## THE TASK
Using the email on live block copy/stream/snapshot, give short replies to the following:
(a) Which message date and time, including the UTC offset, does the "Date:" header show?
(b) Which address is listed for Adam Litke in the "Cc:" field?
(c) According to the "Image streaming API" section, what can be removed once all blocks have been streamed?

## TEXT PASSAGE
All of lore.kernel.org
 help / color / mirror / Atom feed
From: Kevin Wolf <kwolf@redhat.com>
To: Stefan Hajnoczi <stefanha@gmail.com>
Cc: Anthony Liguori <aliguori@us.ibm.com>,
	Dor Laor <dlaor@redhat.com>,
	Stefan Hajnoczi <stefanha@linux.vnet.ibm.com>,
	Marcelo Tosatti <mtosatti@redhat.com>,
	qemu-devel <qemu-devel@nongnu.org>, Avi Kivity <avi@redhat.com>,
	Adam Litke <agl@us.ibm.com>
Subject: Re: [Qemu-devel] live block copy/stream/snapshot discussion
Date: Tue, 12 Jul 2011 18:10:26 +0200	[thread overview]
Message-ID: <4E1C71F2.4030507@redhat.com> (raw)
In-Reply-To: <CAJSP0QXwEY7wKYD=vQf1H4nLKzccemNSbNauaMSK8GQgoHrbfw@mail.gmail.com>

Am 12.07.2011 17:45, schrieb Stefan Hajnoczi:
>>>> Image streaming API
>>>> ===================
>>>>
>>>> For leaf images with copy-on-read semantics, the stream commands allow the user
>>>> to populate local blocks by manually streaming them from the backing image.
>>>> Once all blocks have been streamed, the dependency on the original backing
>>>> image can be removed.  Therefore, stream commands can be used to implement
>>>> post-copy live block migration and rapid deployment.

## DATA EXTRACT
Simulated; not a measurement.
{"formula": "ScTi2Pt3", "space_group": "P2/m", "property": "Bader charges", "method": {"name": "r²SCAN, with Bader's analysis of the density", "program": "our DFT code", "known_error": "In our tests on over 100 crystals, our DFT code's and VASP's mean charges of an element differed by 0.01 e in the median, and by about 0.3 e at most, in perchlorates, where our DFT code's match a calculation with all the electrons."}, "notes": ["Sites are numbered by element in the order of the structure's list, and are given only where an element's atoms differ by 0.05 e or more.", "A Bader charge is not an oxidation state: in a salt it's usually smaller, and in an alloy it also counts how the atoms share the space.", "Our own script averages the atoms' charges, and gives any maximum of the density on a bond between two like atoms of a non-metal or metalloid to those atoms.", "Electrons between the atoms, as in an electride, count as an atom's unless the density has a maximum there.", "The values leave out spin–orbit coupling.", "The remaining notes are on the crystal's structure and ground state.", "r²SCAN can give a metal moments that are too large, or that the real one lacks, and can choose the wrong order."], "structure": {"cell": {"a": 4.83, "b": 5.739, "c": 7.31, "beta": 107.02}, "sites": [["Sc", "2m", 0.2747, 0, 0.6609], ["Ti", "1a", 0, 0, 0], ["Ti", "1b", 0, 0.5, 0], ["Ti", "2n", 0.2568, 0.5, 0.6491], ["Pt", "2j", 0.5, 0.2545, 0], ["Pt", "4o", 0.2381, 0.256, 0.319]], "relaxed_in": "r²SCAN", "starting_structure": "a calculated one from the Alexandria database"}, "values": {"mean_charges_e": {"Sc": 1.6, "Ti": 1.46, "Pt": -1.51}, "charges_of_unlike_sites_e": {"Ti1": 1.51, "Ti2": 1.53, "Ti3": 1.4, "Pt1": -1.41, "Pt2": -1.55}, "mean_basin_volumes_Å3": {"Sc": 9.8, "Ti": 9.9, "Pt": 22.4}}, "ground_state": {"method": "r²SCAN", "program": "our DFT code", "energy_above_hull_meV_per_atom": 61, "magnetic_order": "antiferromagnetic"}, "run_times": {"this_property": ["Our DFT code, r²SCAN single point with Bader charges (24 atoms, 240 k-points, spin-polarised): 66 s on 16 vCPUs (AMD EPYC)."]}}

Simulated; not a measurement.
{"formula": "Zr6InC", "space_group": "R-3", "property": "magnetic moments under pressure", "method": {"name": "r²SCAN, from cells of slightly less and more volume with the shape and atoms relaxed, at 0 K", "program": "dft", "known_error": "In our tests of r²SCAN on three strongly magnetic metals, the net moment's fall with pressure was within 12% of the measured one in two of them, but three times too small in YFe₂, and in 29 crystals whose d ln m/d ln V was 1 or more, another meta-GGA found no magnetic order in half, and typically differed by a factor of two in the rest."}, "caution": "Some of these results are doubtful; see the notes after them.", "values": {"log_moment_slope_with_log_volume": null, "hydrostatic_bulk_modulus_GPa": 106}, "structure": {"cell": {"a": 8.648, "c": 7.805}, "sites": [["Zr", "18f", 0.0733, 0.245, 0.6616], ["In", "3a", 0, 0, 0], ["C", "3b", 0, 0, 0.5]], "relaxed_in": "r²SCAN", "starting_structure": "a calculated one from the Alexandria database"}, "ground_state": {"method": "r²SCAN", "program": "dft", "energy_above_hull_meV_per_atom": 80, "magnetic_order": "ferromagnetic", "kind_of_order_is_decided_in_this_method": false}, "notes_on_the_results": {"notes": ["With 2% less and more volume (steps of 0.02 in ln V), and the shape and atoms relaxed, in the same magnetic order, the pressure changes by +2.19 and −2.05 GPa, which is a bulk modulus of 106 GPa. Each 1% of volume changes a by 0.34% and c by 0.31%.", "The integral of the spin density's size, which is 0.15 μB per atom, changes by −0.61% when squeezed and by −0.15% when stretched. Those make no single slope, as where the spin state changes. The squeezed side alone gives a d ln m/d ln V of 0.31 and the stretched side −0.08, and neither counts as a result.", "The remaining notes are on the crystal's structure and ground state.", "The magnetic order is undecided, since the lowest states are too close to rank with confidence. DFT often gives a metal weak moments that the real one lacks, so this one's may not be real."]}, "run_times": {"this_property": ["r²SCAN relaxation in a fixed cell, 5 runs (8 atoms, 540 k-points, spin-polarised): from 25 s (1 step) to 62 s (4 steps) on 16 vCPUs (Intel Xeon), summing to 3.6 min."]}}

## RESULT BELOW
(a) Tue, 12 Jul 2011 18:10:26 +0200
(b) agl@us.ibm.com
(c) The dependency on the original backing image